Tuesday, June 28, 2016
Amazon and Audio Books
Noticeable of late is that print books are selling better than digital, and audio seems to be doing even better than that -- or so it seems, from observation of Amazon sales of Island of the Lost.
Well, surprise surprise, Amazon is behind this. According to a post on Digital Book World, audio is being pushed by the mega-selling internet site. Karen Commins is the commentator.
Most people (she says) don’t realize that Amazon has systematically acquired companies and innovated technologies in order to push audiobooks into mainstream entertainment.
In 2007, Amazon bought Brilliance Audio, which was the largest independent producer of audiobooks in the country. At the time of the purchase, Brilliance created 12 to 15 audiobooks per month, or no more than 180 audiobooks a year. At the Audio Publishers Association conference in May, a rep from Brilliance Audio commented that the company now produces 2,000 audiobooks a year.
The next year, Amazon spent $300 million to buy Audible.com, which is the world’s largest distributor of audiobooks. Audible’s 2008 catalog had around 60,000 titles. Today, Audible’s title count is fast approaching the quarter-million mark.
One reason for the dramatic uptick in title production is the Audiobook Creation Exchange (ACX), a site created in 2011 by Amazon-owned Audible. ACX enables authors and other rights holders to connect directly with narrators to produce audiobooks.
Before ACX appeared, indie authors had few chances to get their titles into audio. Narrators also had limited prospects of working in the industry. While some publishers hired narrators with home studios, most audio productions were recorded and edited in the publishers’ locations. Now, though narrators across the United States and United Kingdom are gaining work through ACX to produce audiobooks from our own studios. As a result, ACX is responsible for one-fourth of the audiobooks available for sale on Audible.
After ramping up audiobook production, Amazon’s next innovative move was designed to generate a higher volume of sales of Audible audiobooks. In 2012, Amazon announced Whispersync for Voice, a technology that allows users to seamlessly switch between the Kindle ebook and the Audible audiobook. They also could enjoy an immersive experience of simultaneous reading and listening.
To ensure its customers would purchase both editions of the same book, Amazon discounts the price of the audiobook after the Kindle book is purchased, and audiobook aficionados take advantage of the combo deal. In fact, many actively look for free or inexpensive Kindle books just so they can get the audiobook at a cheaper price.
As of 2013, Amazon has also been offering consumers the Find Your Match service, which scans through their Kindle library and shows them the audiobooks available for the “upgrade.”
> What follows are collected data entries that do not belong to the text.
Simulation summary

Within SevenNet-l3i5 (machine-learned potential), Sr2Ti2P2OF2 [I4/mmm] is found to have a shear modulus (Hill average) of 38.25 GPa, a Young's modulus (Hill average) of 98.31 GPa, an elastic constant C11 of 163.6 GPa, an elastic constant C12 of 52.86 GPa, an elastic constant C13 of 47.50 GPa and an elastic constant C33 of 91.55 GPa.
Within PET-OMAD-S (machine-learned potential), Na2AgBiS4 [P-42c] (P-4 chemical order, 67% hetero-pairs) is found to have a shear modulus (Hill average) of 7.07 GPa, a Young's modulus (Hill average) of 19.71 GPa, a highest zone-centre vibration of the computed cell of 308.6 cm⁻¹, a Poisson's ratio (Hill average) of 0.394, a longitudinal speed of sound in a polycrystal of 3.287 km/s and a transverse speed of sound in a polycrystal of 1.376 km/s.
Within MACE-MPA-0+D3(BJ) (machine-learned potential), In5Ga3Te4Se4 [P3m1] is found to have a shear modulus (Hill average) of 12.80 GPa, a Young's modulus (Hill average) of 32.78 GPa, an elastic constant C11 of 56.23 GPa, an elastic constant C12 of 19.61 GPa, an elastic constant C13 of 11.58 GPa and an elastic constant C33 of 34.74 GPa.
Within rVV10, C12H10Cl2CdN2O4 [P-1] is found to have a shear modulus (Hill average) of 7.07 GPa, a Young's modulus (Hill average) of 18.96 GPa and a Poisson's ratio (Hill average) of 0.340.
Ru2RhNiAl4 [P4mm] was studied in DFT (PBEsol), where its shear modulus (Hill average) equals 110.9 GPa, its Young's modulus (Hill average) equals 281.6 GPa, its elastic constant C11 equals 320.0 GPa, its elastic constant C12 equals 149.9 GPa, its elastic constant C13 equals 135.3 GPa and its elastic constant C33 equals 350.2 GPa.
LiAgAl2Se4 [I-4] was studied in DFT (PBEsol), where its shear modulus (Hill average) equals 17.88 GPa, its Young's modulus (Hill average) equals 47.79 GPa, its elastic constant C11 equals 65.71 GPa, its elastic constant C12 equals 38.80 GPa and its elastic constant C13 equals 42.19 GPa.
Within MACE-MPA-0 (machine-learned potential), MgZn3Se3Te [R3m] is found to have a shear modulus (Hill average) of 20.26 GPa, a Young's modulus (Hill average) of 53.51 GPa, an elastic constant C11 of 83.58 GPa, an elastic constant C12 of 35.47 GPa, an elastic constant C13 of 30.26 GPa and an elastic constant C33 of 87.93 GPa.
CaCoIn [Pnma] (in the unit cell of CaRhIn) was studied in MACE-MPA-0 (machine-learned potential), where its shear modulus (Hill average) equals 23.21 GPa, its Young's modulus (Hill average) equals 58.29 GPa, its Poisson's ratio (Hill average) equals 0.256, its longitudinal speed of sound in a polycrystal equals 3.663 km/s, its transverse speed of sound in a polycrystal equals 2.098 km/s and its elastic Debye temperature equals 246.0 K.
Rh4As4Te3Se [R3] was studied in MACE-MPA-0 (machine-learned potential), where its shear modulus (Hill average) equals 65.02 GPa, its Young's modulus (Hill average) equals 164.8 GPa, its elastic constant C11 equals 196.4 GPa, its elastic constant C12 equals 69.09 GPa, its elastic constant C13 equals 82.53 GPa and its elastic constant C33 equals 204.0 GPa.
KCaTa2O6 [Fm-3m] was studied in MACE-MPA-0 (machine-learned potential), where its shear modulus (Hill average) equals 88.14 GPa, its Young's modulus (Hill average) equals 227.6 GPa, its elastic constant C11 equals 368.2 GPa, its elastic constant C12 equals 88.32 GPa, its elastic constant C44 equals 64.10 GPa and its Poisson's ratio (Hill average) equals 0.291.
Within DFT-LDA, SiSn [P63mc] is found to have a shear modulus (Hill average) of 43.44 GPa, a Young's modulus (Hill average) of 106.9 GPa, an elastic constant C11 of 131.1 GPa, an elastic constant C12 of 39.16 GPa, an elastic constant C13 of 26.33 GPa and an elastic constant C33 of 150.2 GPa.
Within PET-MAD-S 1.6 (machine-learned potential), InGa4AlN6 [Pmm2] is found to have a shear modulus (Hill average) of 100.8 GPa, a Young's modulus (Hill average) of 255.9 GPa, a Poisson's ratio (Hill average) of 0.269, a Vickers hardness (empirical estimate) of 15.23 GPa, a longitudinal speed of sound in a polycrystal of 7.348 km/s and a transverse speed of sound in a polycrystal of 4.133 km/s.
Within PET-OMat-S (machine-learned potential), TiZr3Ni4 [Pmmm] is found to have a shear modulus (Hill average) of 14.14 GPa, a Young's modulus (Hill average) of 40.97 GPa, a Poisson's ratio (Hill average) of 0.448, a longitudinal speed of sound in a polycrystal of 4.545 km/s, a transverse speed of sound in a polycrystal of 1.391 km/s and an elastic Debye temperature of 188.1 K.
Within PET-MAD-S 1.6 (machine-learned potential), CsCl-type CdLa is found to have a shear modulus (Hill average) of 10.47 GPa, a Young's modulus (Hill average) of 29.27 GPa, an elastic constant C11 of 51.05 GPa, an elastic constant C12 of 45.60 GPa, an elastic constant C44 of 23.43 GPa and a Poisson's ratio (Hill average) of 0.397.
Within PET-OMAD-S (machine-learned potential), WZn7 [Fm-3m] is found to have a shear modulus (Hill average) of 45.19 GPa, a Young's modulus (Hill average) of 120.0 GPa, an elastic constant C11 of 156.8 GPa, an elastic constant C12 of 95.27 GPa, an elastic constant C44 of 58.46 GPa and a Poisson's ratio (Hill average) of 0.327.
Al2SbBi [P-4m2] was studied in DFT-LDA, where its shear modulus (Hill average) equals 27.54 GPa, its Young's modulus (Hill average) equals 70.01 GPa, its elastic constant C11 equals 93.28 GPa, its elastic constant C12 equals 21.45 GPa and its elastic constant C13 equals 38.32 GPa.
Sc4CPb2 [I4/mmm] was studied in HSE06 hybrid DFT, where its shear modulus (Hill average) equals 50.81 GPa, its Young's modulus (Hill average) equals 126.0 GPa, its elastic constant C11 equals 183.6 GPa, its elastic constant C12 equals 32.87 GPa, its elastic constant C13 equals 30.80 GPa and its elastic constant C33 equals 172.4 GPa.
Within PET-MAD-S 1.6 (machine-learned potential), TaRh2Al [P4/mmm] is found to have a shear modulus (Hill average) of 90.89 GPa, a Young's modulus (Hill average) of 237.3 GPa, an elastic constant C11 of 341.3 GPa, an elastic constant C12 of 104.4 GPa, an elastic constant C13 of 153.5 GPa and an elastic constant C33 of 328.9 GPa.
Within PET-OMat-S (machine-learned potential), BaLaRu2O6 [P4/mmm] is found to have a shear modulus (Hill average) of 59.31 GPa, a Young's modulus (Hill average) of 158.7 GPa, an elastic constant C11 of 255.1 GPa, an elastic constant C12 of 123.7 GPa, an elastic constant C13 of 112.5 GPa and an elastic constant C33 of 258.0 GPa.
Within PET-MAD-S 1.6 (machine-learned potential), Sn4SSe2Te [R3m] is found to have a shear modulus (Hill average) of 15.67 GPa, a Young's modulus (Hill average) of 39.79 GPa, an elastic constant C11 of 69.93 GPa, an elastic constant C12 of 22.47 GPa, an elastic constant C13 of 23.17 GPa and an elastic constant C33 of 24.11 GPa.
Within PET-OMat-S (machine-learned potential), La2Zn5In3 [P-4m2] is found to have a shear modulus (Hill average) of 22.62 GPa, a Young's modulus (Hill average) of 60.18 GPa, an elastic constant C11 of 98.01 GPa, an elastic constant C12 of 28.18 GPa, an elastic constant C13 of 48.98 GPa and an elastic constant C33 of 83.16 GPa.
Within PET-OMat-S (machine-learned potential), EuNi [Cmcm] is found to have a shear modulus (Hill average) of 23.54 GPa, a Young's modulus (Hill average) of 60.01 GPa, a Poisson's ratio (Hill average) of 0.275, a longitudinal speed of sound in a polycrystal of 3.120 km/s, a transverse speed of sound in a polycrystal of 1.740 km/s and an elastic Debye temperature of 204.3 K.
ZnCdSe2 [R3m] was studied in DFT (PBEsol), where its shear modulus (Hill average) equals 19.57 GPa, its Young's modulus (Hill average) equals 52.69 GPa, its elastic constant C11 equals 86.17 GPa, its elastic constant C12 equals 41.32 GPa and its elastic constant C13 equals 39.22 GPa.
Sc2PBi [P63/mmc] was studied in PET-OMat-S (machine-learned potential), where its shear modulus (Hill average) equals 30.50 GPa, its Young's modulus (Hill average) equals 80.33 GPa, its elastic constant C11 equals 96.68 GPa, its elastic constant C12 equals 62.54 GPa, its elastic constant C13 equals 52.92 GPa and its elastic constant C33 equals 131.2 GPa.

That same year Amazon bought the social media site Goodreads, as book sales have always heavily relied on word-of-mouth recommendations. As DBW reported last year, Amazon added audio samples of Audible books to the Goodreads site. Once the user clicks on the sample, the audio plays, and a dialog box appears offering the audiobook for free with 30-day trial on Audible.
Audiobook devotees always have been evangelists for the media, but now Amazon is harnessing that enthusiasm to bring in new listeners. Just like vendors in grocery stores who hand out free food hoping that you will like it and buy it, Audible, through its members, is giving away free audiobooks with no strings attached.
Last year, Audible implemented a program called Onebook, which allowed its subscribers to send a book in their library to up to 10 people. If the recipients were not Audible subscribers and it was their first Audible audiobook, they received a free audiobook.
The Onebook program was radically expanded and renamed in May. With the current Send A Book initiative, the biggest change is that Audible subscribers now can share a book in their library with up to 1,000 people. The recipients still can redeem only one free book, but they now have the option to send it to people in their network. Recipients do not need to create an Audible account, much less start an Audible 30-day trial, as long as they have an existing account on Amazon.
In addition to enticing prospective buyers with free audiobooks, Amazon has significantly increased Audible’s visibility through advertising. Audible became a sponsor of the popular podcast Serial and the PBS TV show Downton Abbey.
What’s more, Amazon is also trying to attract new audiobook listeners by including audiobook offers with its hardware products. For instance, a friend told me she recently bought Amazon’s Echo on QVC and received two free audiobooks as part of the package.
Now that audiobooks are becoming mainstream entertainment, Audible Studios is developing original material to appeal to a wider group of listeners. One example is the highly acclaimed adaptation of Joe Hill’s graphic novel Locke & Key. This full-cast recording featuring more than 50 actors is complete with music and special effects, and sounds like a blockbuster film. Audible also has paid movie stars like Colin Firth and Kate Winslet to narrate traditional audiobooks.